» **TASK TO CARRY OUT**
Which lines below include the string "length"? Please show each one.
+ + + + +
| formula | symmetry | case | experimental value | functional | remark | result |
|---|---|---|---|---|---|---|
| CsBrCl | I4/mmm | - | - | r2SCAN meta-GGA | - | volume 41.9 Å³ per atom |
| LiHgReO4 | F-43m, No. 216 | - | - | r2SCAN meta-GGA | - | crystallographic density Dx 5.03 g/cc; cohesive energy 4.66 eV per atom |
| MgV2O4 | Ama2, No. 40 | - | - | r2SCAN+U | - | calculated VBM–CBM gap 1.35 eV |
| AgInSnSe4 | I-4, No. 82 | - | - | HSE06+D3 | - | net magnetic moment μ 0.00 μB per atom |
| CsBi2BS5 | C2/m, No. 12 | non-spin-polarized | - | r2SCAN+rVV10 | - | crystallographic density Dx 4.90 g/cc; cohesive energy 3.72 eV per atom |
| lithium fluoride (LiF) | P6_3/mmc, No. 194 | - | LiF (cubic, Fm-3m): formation enthalpy = -612.1 kJ/mol (298 K) | HSE06 hybrid DFT | - | E_f -3.02 eV per atom |
| scheelite-type rubidium metaperiodate | - | - | density = 3.918 g/cm³ (tetragonal, given as specific gravity) | r2SCAN meta-GGA | - | crystallographic density Dx 4.01 g/cc; cohesive energy 2.99 eV per atom |
| post-perovskite sodium trifluorozincate | Cmcm, No. 63 | - | - | HSE06 hybrid DFT | - | calculated minimum vertical gap between the valence and conduction bands 6.88 eV; crystallographic density Dx 4.16 g/cc; energy above the convex hull of competing phases 18 meV atom⁻¹ |
| inverse Heusler Mn2RuSn | F-43m | - | - | r2SCAN meta-GGA | - | crystallographic density Dx 8.86 g/cc; energy above the convex hull of competing phases 24 meV atom⁻¹; cohesive energy 4.13 eV per atom; density of states at the Fermi energy 0.73 per eV per atom |
| AgBaSeF | P4/nmm | - | - | r2SCAN+rVV10 | - | volume 22.0 Å³ per atom |
| InOsO4 | P-42_1m, No. 113 | - | - | r2SCAN meta-GGA | - | volume 11.8 Å³ per atom |
| NaVO2 | Pnma, No. 62 | - | - | r2SCAN+U | - | volume 12.4 Å³ per atom |
| Cr2VF6 | C2 | - | - | PBE+U | - | calculated minimum vertical gap between the valence and conduction bands 2.13 eV |
| CoAlO2(OH)2 | Pmn2_1, No. 31 | - | - | HSE06 hybrid DFT | - | calculated VBM–CBM gap 3.63 eV |
| CeCo3Ni2 | P6/mmm, No. 191 | - | - | r2SCAN meta-GGA | - | net magnetic moment μ 0.70 μB per atom |
| LuNi2Sn2 | P2_1/m, No. 11 | - | - | r2SCAN meta-GGA | - | volume 18.7 Å³ per atom |
| Cs5Cd2Tl11 | Amm2, No. 38 | - | - | r2SCAN+rVV10 | - | volume 37.3 Å³ per atom |
| Zr3N3SeCl | R-3m, No. 166 | - | - | HSE06 hybrid DFT | - | calculated minimum vertical gap between the valence and conduction bands 2.63 eV |
| SrHg2Bi | Cmcm, No. 63 | - | - | r2SCAN meta-GGA | - | volume 29.3 Å³ per atom |
| CoSeS | Pmn2_1, No. 31 | - | - | r2SCAN meta-GGA | - | E_f -0.38 eV per atom |
| LiSb(BO3)2 | P-31c, No. 163 | ion: Li, by: vacancy, directions: 1 | - | r2SCAN (on a learned potential's structures, which DFT didn't relax again where its forces were small, with any size correction from that potential's own relaxations) | - | Li migration energy Em (vacancy mechanism) 1.00 eV |
| rubidium lutetium double phosphate (Rb3Lu(PO4)2) | P-3m1, No. 164 | - | - | HSEsol | - | net magnetic moment μ 0.00 μB per atom |
| cubic perovskite rubidium magnesium trifluoride | Pm-3m, No. 221 | - | - | PBEsol's bands and phonons, by Fröhlich's formula | - | Fröhlich parameter max(αe, αh) 9.3 |
| LiTl2ScF6 | P-3m1, No. 164 | - | - | HSE06 hybrid DFT | - | calculated VBM–CBM gap 6.10 eV |
| MgZnO2 | Pna2_1, No. 33 | - | - | DFT (PBE) | - | net magnetic moment μ 0.00 μB per atom |
| FeTiO4 | Cmmm, No. 65 | - | - | r2SCAN+rVV10 | - | volume 10.1 Å³ per atom |
| Ag2AuCl4 | P-1 | - | - | r2SCAN+rVV10 | the magnetic order is undecided | largest site-resolved magnetic moment 0.44 μB; μ_0M_s 0.00 T; magnetic energy difference ΔE = E_other − EFM (lowest-energy other order) -0.9 meV per magnetic atom |
| rutile GeO2 | P42/mnm | - | bulk modulus = 259 GPa (single crystal, ultrasonics) | r2SCAN meta-GGA | - | bulk modulus B 252 GPa |
| CuCoF6 | Imma, No. 74 | - | - | r2SCAN+U | - | volume 15.8 Å³ per atom |
| MgCd2WO6 | R3 | - | - | r2SCANh | - | net magnetic moment μ 0.00 μB per atom |
| caesium tribromide (CsBr3) | Pnma, No. 62 | - | - | r2SCAN+rVV10 | - | volume 37.9 Å³ per atom |
| GeSbI2 | P-3m1, No. 164 | - | - | HSE06 hybrid DFT | - | calculated minimum vertical gap between the valence and conduction bands 0.84 eV |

DFT results

AlGaB2N4 (space group Amm2) by PBEsol -> harmonic average of the effective mass of holes over crystal directions 0.620 m0
AlCuTe$_2$ (space group P3m1), -2% equibiaxial strain in (0001) by AM05 (remark: without LO-TO splitting) -> highest-frequency Γ mode without LO–TO splitting 350 cm⁻¹
MnLi$_2$O$_2$ (space group Immm) by PBEsol (remark: not the ground state) -> isotropic aggregate V$_P$ 7.050 km s⁻¹, transverse acoustic velocity v$_T$ in polycrystalline form 4.040 km s⁻¹, elastic-constant Debye temperature T$_D$ 628.8 K
Cu$_5$Pt (space group P$\bar{3}$m1) by r²SCAN -> electronic density of states near the Fermi level (within about 0.2 eV) 0.311 states/eV per atom
PbHfO3 (space group Imma) by LDA (remark: doubtful: it includes the strain energy of another functional's geometry) -> formation enthalpy -2.97 eV atom⁻¹
orthorhombic PtSi by PBEsol -> lattice parameter a 5.585 Å, b-axis length 3.607 Å, unit-cell parameter c 5.913 Å, calculated density 12.44 g/cc, mean nearest-neighbor separation 2.421 Å, shortest bond length from Pt to its first coordination sphere 2.421 Å [lab value: a = 5.595, b = 3.603, c = 5.932 Å (diffraction, on the paper's own axes), density 12.4 g/cm³ (300 K)]
PbGa$_4$Si (space group R3m) by MACE-MPA-0 (machine-learned potential) -> cell volume per atom 22.0 Å^3/atom
MgZn5O6 (space group Cm), +2.4% biaxial strain in the (001) plane by vdW-DF-cx -> harmonic average of the effective mass of holes over crystal directions 0.596 m0, E$_{strained}$ − E$_{unstrained}$ 7.226 meV atom⁻¹, ⟨σ$_∥$⟩ (tension positive) 3.944 GPa
Co$_5$Pd (space group P$\bar{6}$m2) by PBE -> cell volume per atom 11.7 Å^3/atom
ordered InP$_{0.5}$Sb$_{0.5}$ (space group R$\bar{3}$m), at the lattice parameters of In$_2$AsSb by PBE -> electronic density of states near the Fermi level (within about 0.2 eV) 0.547 states/eV per atom, ⟨v$_F$⟩ 7.252 10⁵ m/s
NiNa$_5$SO$_2$ (space group P4/mmm) by PBE -> electronic density of states near the Fermi level (within about 0.2 eV) 0.612 states/eV per atom, spin polarization near the Fermi level -100 %, highest spin magnetic moment among all atomic sites 0.757 μ_B
stishovite (SiO$_2$), uniaxially strained by -1.2% along [110] by PBEsol -> low-frequency dielectric constant 10.6 [lab value: unstrained SiO2 (amorphous, fused quartz): static permittivity 3.78 (at 1 kHz)]
NiPtIr$_2$Si$_4$ (space group Amm2), -3.6% equibiaxial strain in (010) by r2SCAN+rVV10 -> electronic density of states near the Fermi level (within about 0.2 eV) 0.377 states/eV per atom
ordered In$_{0.5}$Al$_{0.5}$N (space group R3m), uniaxially strained by +0.8% along [0001] by PBE -> cell volume per atom 13.3 Å^3/atom
CuCeCaO$_4$ (space group Aem2), +1% biaxial strain in (001), no Poisson relaxation by LDA -> mean nearest-neighbor separation 2.039 Å, shortest bond length from Ca to its first coordination sphere 2.213 Å, distance from calcium to the furthest atom in its first coordination sphere 2.668 Å
GaCl$_2$ (space group Pnna), +1.5% equibiaxial strain in (001) by PBEsol -> E$_{strained}$ − E$_{unstrained}$ 0.868 meV atom⁻¹, ⟨σ$_∥$⟩ (tension positive) 0.318 GPa
Ti$_2$CaSrO$_6$ (space group Imm2) by SevenNet-l3i5 (machine-learned potential) -> formation enthalpy -3.13 eV atom⁻¹
InSb$_3$Te$_6$, sheet by PBEsol+D3 (remark: doubtful: it includes the strain energy of another functional's geometry) -> formation enthalpy -0.07 eV atom⁻¹
ZrHfO4 (space group P21) by PBE (remark: doubtful: it includes the strain energy of another functional's geometry) -> formation enthalpy -3.50 eV atom⁻¹
Se (space group Pm$\bar{3}$m) by LDA (remark: doubtful: it includes the strain energy of another functional's geometry) -> relative total energy (P3121 phase taken as zero) 69.46 meV atom⁻¹
SnPbSb$_2$ (space group P$\bar{6}$m2) by PBE -> electronic density of states near the Fermi level (within about 0.2 eV) 0.251 states/eV per atom, ⟨v$_F$⟩ 6.746 10⁵ m/s
MoAl (space group Cmmm), at the lattice parameters of TiMo by LDA (remark: doubtful) -> electronic density of states near the Fermi level (within about 0.2 eV) 0.670 states/eV per atom
MoHfN$_2$ (space group P$\bar{3}$m1) by r²SCAN -> cell volume per atom 10.9 Å^3/atom
Hf2ZrNbO8 (space group P-4m2), +1.5% uniaxial strain along [110] by PBE -> cell volume per atom 11.3 Å^3/atom
zinc-blende CdSe, -0.75% equibiaxial strain in (111) by Stillinger-Weber (force field) -> E$_{strained}$ − E$_{unstrained}$ 1.116 meV atom⁻¹, ⟨σ$_∥$⟩ (tension positive) -0.870 GPa
TiO$_2$ (space group P4$_2$/nmc) by LDA (remark: doubtful) -> harmonic average of the effective mass of holes over crystal directions 1.117 m0 [lab value: TiO2 (anatase, I41/amd): hole mass 0.8 m_e]
Bi$_2$O$_3$ (space group P$\bar{3}$m1) by r²SCAN (remark: doubtful) -> relative total energy (P21/c phase taken as zero) 95.20 meV atom⁻¹
ZnCuO$_2$ (space group P3m1) by SevenNet-0 (machine-learned potential) -> formation enthalpy -0.93 eV atom⁻¹
Ge3Si5 (space group Cm), +3% biaxial strain in the (100) plane by PBE (remark: doubtful: the gap is so narrow that the bands may be crossed or inverted) -> calculated E$_g$^dir 0.345 eV
EuBa$_2$Si$_6$ (space group P$\bar{3}$m1) by PET-OMat-S (machine-learned potential) (remark: without LO-TO splitting) -> highest-frequency Γ mode without LO–TO splitting 406 cm⁻¹
Co$_2$Si (space group Pnma), FM by PBEsol -> calculated bandgap energy 0.00 eV [lab value: Co2Si (Pnma): band gap 0 eV (metallic, no gap)]
ordered Ta$_{0.25}$Nb$_{0.75}$Se$_2$ (space group P2/m), +1% equibiaxial strain in (100) by SevenNet-l3i5 (machine-learned potential) -> E$_{strained}$ − E$_{unstrained}$ 1.699 meV atom⁻¹, ⟨σ$_∥$⟩ (tension positive) 1.188 GPa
+ + + + +
» **SOLUTION FOR THIS TASK**
orthorhombic PtSi by PBEsol -> lattice parameter a 5.585 Å, b-axis length 3.607 Å, unit-cell parameter c 5.913 Å, calculated density 12.44 g/cc, mean nearest-neighbor separation 2.421 Å, shortest bond length from Pt to its first coordination sphere 2.421 Å [lab value: a = 5.595, b = 3.603, c = 5.932 Å (diffraction, on the paper's own axes), density 12.4 g/cm³ (300 K)]
CuCeCaO$_4$ (space group Aem2), +1% biaxial strain in (001), no Poisson relaxation by LDA -> mean nearest-neighbor separation 2.039 Å, shortest bond length from Ca to its first coordination sphere 2.213 Å, distance from calcium to the furthest atom in its first coordination sphere 2.668 Å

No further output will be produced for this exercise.